Business Acquisition Finance

Acquisition financing is the process of obtaining capital from an investor or financial institution for the purpose of acquiring another business.

Acquisitions, of course, typically involve the purchase of equity. To acquire another business, your business must purchase equity — usually a majority stake — in the target business. Acquisition financing will provide your business with the necessary cash or credit to facilitate this purchase and, thus, execute the acquisition.

How Acquisition Financing Works

Unless you’ve used it in the past, you might be wondering how acquisition financing works. It’s similar to other forms of business financing; the only real difference is that acquisition financing is designed specifically to facilitate the acquisition of another business. You must use the cash or credit to purchase equity in the target business.

While acquisition financing is characterized by its purpose — to acquire another business — it’s available in different types. There are acquisition financing loans, for instance. An acquisition financing loan is a debt-based financing vehicle that’s used for acquisitions. You can obtain an acquisition loan from a bank or alternative lender. With this loan, you can facilitate the acquisition of another business.
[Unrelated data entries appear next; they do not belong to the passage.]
Ir -11.07 -0.854 5.027
Ir -5.547 -0.785 4.974
Ir -5.563 2.464 4.952
Ir -0.014 2.496 5.011
Ir -0.004 5.637 5.029
Ir -5.656 5.656 4.997
Si -7.259 -2.439 5.825
Si -1.944 -5.867 5.934
Si -1.709 -2.369 5.852
Si -7.33 0.83 5.855
Si -1.76 0.866 5.878
Si -1.742 7.282 5.902
Si -1.705 4.019 5.959
Si -3.777 -0.811 6.627
Si -3.819 2.37 6.588
Si -3.727 -4.034 6.725
Si -9.278 -0.812 6.687
Ir -0.02 -5.548 7.439
Ir -5.524 -2.459 7.535
Ir -5.556 0.816 7.523
Ir -2.766 -2.354 8.147
Ir -2.778 0.792 8.104
Ir -2.726 3.779 8.178
Si -1.058 -4.049 9.028
Si -0.993 -0.804 9.044
Si -1.012 2.385 9.043

A periodic cell (Ir46Si49), relaxed in r2SCAN:
95
Lattice="0 -9.7603 6.2696 0 9.7603 6.2696 -11.0834 0 -6.2696" pbc="T T T"
Si -10.087 0.82 -2.809
Si -10.082 4.097 -2.702
Si -9.914 -2.252 -2.599
Ir -8.643 -4.231 -1.886
Ir -8.295 -0.631 -1.907
Ir -8.307 2.426 -1.887
Si -10.97 -5.023 -1.282
Ir -5.559 -0.755 -1.327
Ir -11.081 2.365 -1.348
Ir -5.535 2.457 -1.28
Ir -11.049 5.856 -1.256
Si -7.376 -2.404 -0.51
Si -7.262 4.034 -0.456
Si -7.326 -5.763 -0.396
Si -7.272 0.872 -0.369
Si -1.77 0.75 -0.349
Si -9.17 5.709 0.237
Si -9.321 2.362 0.317
Si -9.345 -7.323 0.409
Si -3.914 -4.035 0.432
Si -9.329 -0.758 0.361
Si -3.819 -0.818 0.372
Si -9.286 -4.023 0.479
Si -3.817 2.392 0.478
Ir -5.385 -5.772 1.21
Ir -11.079 -5.536 1.237
Ir -5.571 -2.348 1.256
Ir -0.004 0.702 1.294
Ir -5.539 0.814 1.294
Ir -5.55 4.037 1.297
Ir -11.053 7.207 1.461
Ir -8.364 3.981 1.712
Ir -8.306 -8.901 1.82
Ir -8.267 -5.731 1.848
Ir -8.303 -2.3 1.806
Ir -8.313 7.274 1.827
Ir -2.779 -2.444 1.882
Ir -2.771 0.722 1.863
Ir -8.307 0.824 1.853
Ir -2.774 4.071 1.956
Si -1.517 -4.374 2.3
Si -10.097 5.297 2.545
Si -6.456 -4.091 2.633
Si -6.528 -7.318 2.742
Si -0.986 2.423 2.675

There are also acquisition financing lines of credit. An acquisition line of credit is another type of debt-based financing vehicle. The difference is that it allows you to freely draw money from the line of credit, whereas a loan does not. Acquisitions often have unexpected expenses.

With an acquisition line of credit, you’ll have an easier time covering the costs of any unexpected expenses. You can draw money from the line of credit while paying it back at any time. An acquisition financing loan, on the other hand, doesn’t give you this option.